> [Problem details] Return, from the data that follows, each line that holds the word "structures".

> [Extracted records]
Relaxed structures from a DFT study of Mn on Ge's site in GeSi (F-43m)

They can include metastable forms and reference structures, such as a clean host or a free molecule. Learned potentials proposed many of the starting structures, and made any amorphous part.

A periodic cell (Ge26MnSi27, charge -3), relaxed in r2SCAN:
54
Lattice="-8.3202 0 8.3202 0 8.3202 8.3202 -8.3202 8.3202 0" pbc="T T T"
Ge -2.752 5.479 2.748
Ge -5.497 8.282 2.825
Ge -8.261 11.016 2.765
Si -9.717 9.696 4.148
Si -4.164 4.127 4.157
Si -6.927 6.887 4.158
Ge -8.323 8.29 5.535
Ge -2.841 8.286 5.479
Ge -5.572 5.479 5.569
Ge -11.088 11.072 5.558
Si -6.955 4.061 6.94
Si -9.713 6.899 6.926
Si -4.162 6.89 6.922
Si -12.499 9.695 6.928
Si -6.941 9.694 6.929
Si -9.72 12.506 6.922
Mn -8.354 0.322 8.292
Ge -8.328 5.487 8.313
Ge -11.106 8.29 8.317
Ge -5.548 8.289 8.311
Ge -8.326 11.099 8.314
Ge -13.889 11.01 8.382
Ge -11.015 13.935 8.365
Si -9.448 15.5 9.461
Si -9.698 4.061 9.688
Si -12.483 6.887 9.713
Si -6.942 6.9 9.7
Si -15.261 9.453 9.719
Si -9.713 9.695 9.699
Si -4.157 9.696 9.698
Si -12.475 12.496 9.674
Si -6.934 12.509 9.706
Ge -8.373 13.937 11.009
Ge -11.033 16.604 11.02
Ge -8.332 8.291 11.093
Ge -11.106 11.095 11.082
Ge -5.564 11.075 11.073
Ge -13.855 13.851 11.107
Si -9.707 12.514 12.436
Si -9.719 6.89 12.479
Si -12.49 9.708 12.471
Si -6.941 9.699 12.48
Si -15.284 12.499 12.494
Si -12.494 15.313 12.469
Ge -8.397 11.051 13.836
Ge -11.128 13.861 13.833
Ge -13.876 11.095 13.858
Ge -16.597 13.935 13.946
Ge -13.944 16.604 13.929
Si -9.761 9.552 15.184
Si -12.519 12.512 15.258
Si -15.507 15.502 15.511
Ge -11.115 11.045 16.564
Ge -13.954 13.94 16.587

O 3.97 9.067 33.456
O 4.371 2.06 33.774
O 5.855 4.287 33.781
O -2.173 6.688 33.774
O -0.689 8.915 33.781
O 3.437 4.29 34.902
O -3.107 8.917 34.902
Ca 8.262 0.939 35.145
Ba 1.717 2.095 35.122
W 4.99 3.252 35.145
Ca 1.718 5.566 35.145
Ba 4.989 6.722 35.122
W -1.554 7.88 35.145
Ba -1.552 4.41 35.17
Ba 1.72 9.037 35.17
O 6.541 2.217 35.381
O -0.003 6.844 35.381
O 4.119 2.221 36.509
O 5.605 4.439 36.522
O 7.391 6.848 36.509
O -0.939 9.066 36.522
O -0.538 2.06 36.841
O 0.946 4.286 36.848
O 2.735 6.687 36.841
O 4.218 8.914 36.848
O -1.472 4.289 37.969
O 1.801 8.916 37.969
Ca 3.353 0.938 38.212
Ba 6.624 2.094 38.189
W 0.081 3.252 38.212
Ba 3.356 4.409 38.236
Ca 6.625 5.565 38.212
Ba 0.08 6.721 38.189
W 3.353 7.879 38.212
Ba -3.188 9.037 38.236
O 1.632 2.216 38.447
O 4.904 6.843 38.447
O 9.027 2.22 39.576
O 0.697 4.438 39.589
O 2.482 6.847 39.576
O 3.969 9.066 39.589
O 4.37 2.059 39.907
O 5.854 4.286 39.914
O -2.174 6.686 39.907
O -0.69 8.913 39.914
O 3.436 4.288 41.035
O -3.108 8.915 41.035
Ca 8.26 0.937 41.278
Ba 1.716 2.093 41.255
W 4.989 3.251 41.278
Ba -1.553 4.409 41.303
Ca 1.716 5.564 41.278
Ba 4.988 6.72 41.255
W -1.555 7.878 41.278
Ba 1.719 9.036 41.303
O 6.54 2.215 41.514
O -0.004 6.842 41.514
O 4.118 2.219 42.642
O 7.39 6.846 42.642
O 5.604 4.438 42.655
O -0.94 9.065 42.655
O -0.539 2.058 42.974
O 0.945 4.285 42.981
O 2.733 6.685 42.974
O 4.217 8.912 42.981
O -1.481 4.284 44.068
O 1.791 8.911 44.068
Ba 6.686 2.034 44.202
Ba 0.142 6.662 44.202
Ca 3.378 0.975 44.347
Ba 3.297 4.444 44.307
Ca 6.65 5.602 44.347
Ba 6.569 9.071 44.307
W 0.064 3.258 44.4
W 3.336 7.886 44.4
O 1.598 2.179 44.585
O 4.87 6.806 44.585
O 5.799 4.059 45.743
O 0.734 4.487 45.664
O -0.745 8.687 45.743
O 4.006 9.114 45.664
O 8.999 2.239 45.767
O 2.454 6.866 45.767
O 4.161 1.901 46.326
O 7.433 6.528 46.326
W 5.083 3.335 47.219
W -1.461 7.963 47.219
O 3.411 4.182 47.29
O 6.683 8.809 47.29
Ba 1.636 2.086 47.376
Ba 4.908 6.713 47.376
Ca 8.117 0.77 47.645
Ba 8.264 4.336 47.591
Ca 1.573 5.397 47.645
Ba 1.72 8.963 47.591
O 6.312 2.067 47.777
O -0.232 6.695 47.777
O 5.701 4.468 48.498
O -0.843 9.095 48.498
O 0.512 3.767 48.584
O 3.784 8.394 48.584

> [Response]
Relaxed structures from a DFT study of Mn on Ge's site in GeSi (F-43m)
They can include metastable forms and reference structures, such as a clean host or a free molecule. Learned potentials proposed many of the starting structures, and made any amorphous part.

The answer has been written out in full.